The notion is stridently opposed in Germany, but EU leaders are due next week to adopt plans for a permanent bailout fund. Mr Juncker seems to be saying this is an unturned stone in the drive to rekindle confidence in the euro and its beleaguered members.

In doing so there seems to be an implicit message here that efforts already under way are not up to that mountainous task. That also explains the clamour to increase the €750 billion fund, something that Berlin also opposes.

How would E-bonds work?

The basic concept is simple enough, the objective being to make borrowing cheaper for highly-indebted countries.
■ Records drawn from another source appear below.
Sb2SeTe2, nanosheet by PBE+D3(BJ) (remark: doubtful) => ionisation energy 4.89 eV
ScGeSe2I in I-4m2, -0.8% biaxial strain in the (001) plane by SevenNet-l3i5 (machine-learned potential) => total energy per atom referenced to zero strain 0.794 meV atom⁻¹, average in-plane stress (σxx + σyy)/2 (tensile > 0) -0.512 GPa
Sc2La3N5 in C2/m, +1.5% biaxial strain in the (001) plane by MACE-MPA-0+D3(BJ) (machine-learned potential) => total energy per atom referenced to zero strain 5.576 meV atom⁻¹, average in-plane stress (σxx + σyy)/2 (tensile > 0) 3.788 GPa
CdCaPI in Pmm2, at 1 GPa by HSE06@PBE => theoretical minimum direct band gap 2.371 eV
bismuth-V by PET-OMat-S (machine-learned potential) => relative energy E_rel (reference: R-3m structure) 229.5 meV atom⁻¹
GeSiO4 in Cmmm, +3% biaxial strain in the (001) plane by GW (G₀W₀@PBEsol) => theoretical bandgap energy 5.13 eV
Ag5Ir5YNa in Cmm2 by PET-MAD-S 1.6 (machine-learned potential) (remark: without LO-TO splitting) => highest-frequency Γ mode without LO–TO splitting 264 cm⁻¹
Sb2S3 (antimony sulfide), nanosheet, -2% uniaxial strain in its plane, at right angles to a shortest lattice vector by PBEsol => lattice constant a 3.809 Å, b-axis length 10.49 Å, average nearest-neighbor distance ⟨dNN⟩ 2.512 Å, vertical distance between the top and bottom atoms 5.088 Å, minimum distance from Sb to its nearest neighbors 2.436 Å, longest center-to-vertex distance in the Sb coordination polyhedron 2.894 Å
bcc vanadium, at 20 GPa by LDA => theoretical bandgap energy 0.00 eV [experiment: V (Im-3m) at ambient pressure: band gap = 0 eV (a metal, no gap)]
InAlO3 in Imma by PBEsol => ΔEf -2.31 eV/atom
zinc blende tin carbide in F-43m by PBEsol => electron effective mass 0.08 m₀
PbHgSe2 in P3m1 by LDA => theoretical minimum direct band gap 0.433 eV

DFT (PBE) run on monoclinic InO₇ScSi₂ (C2) finished: conduction-band effective mass = 0.53 m_e
DFT (r2SCAN) run on cubic Mg₄O₈SiSn (F4̄3m), biaxially strained by +1.5% in the (001) plane finished: conduction-band effective mass = 0.35 m_e
DFT (PBEsol) run on KSbS2 (C2/c), +2.25% shear strain between [001] and [010] finished: conduction-band effective mass = 0.45 m_e
DFT (LDA) run on hexagonal barium chloride (BaCl₂) (P6̄2m), -1.5% strain along [112̄0], no Poisson relaxation finished: conduction-band effective mass = 0.56 m_e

DFT results

formula, symmetry, functional, absolute value of the energy difference with respect to the NaCl-type structure in the random-phase approximation [meV per atom]
wurtzite zinc telluride, -, derived from the RPA on a second structure type (on r2SCAN's orbitals), 328
wurtzite indium arsenide, "P6₃mc, hexagonal", derived from the RPA on a second structure type (on r2SCAN's orbitals), 201
wurtzite lithium iodide, -, derived from the RPA on a second structure type (on r2SCAN's orbitals), 16
zinc-blende MgSe, F-43m, derived from the RPA on a second structure type (on r2SCAN's orbitals), 10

On the flipside, however, borrowing would become more costly for countries such as Germany with top-ranked credit ratings.

Mr Juncker and Mr Tremonti said that jointly-sold securities could cover as much as half of the borrowing of euro area governments.

They would deal with German opposition to subsidies for the fiscally weak – the “fiscal union” that Berlin dreads – by converting the paper of countries with higher budget deficits into E-bonds at a discount.

Economics commissioner extols the intellectual attractions of the idea, but it is non-runner without German support.

And German opposition came quickly yesterday as Chancellor Angela Merkel said the concept was beyond the scope of the current EU treaties.

There was more than a little impatience too when her finance minister Wolfgang Schauble arrived in the Belgian capital to meet his counterparts.

“We should also give the markets time to realise what we are doing, instead of opening the next discussion [as soon as] we make a decision,” he said. “We can’t have a new debate every week.”

Oh yes they can, the kernel of the problem being that nothing done to date has doused the flames.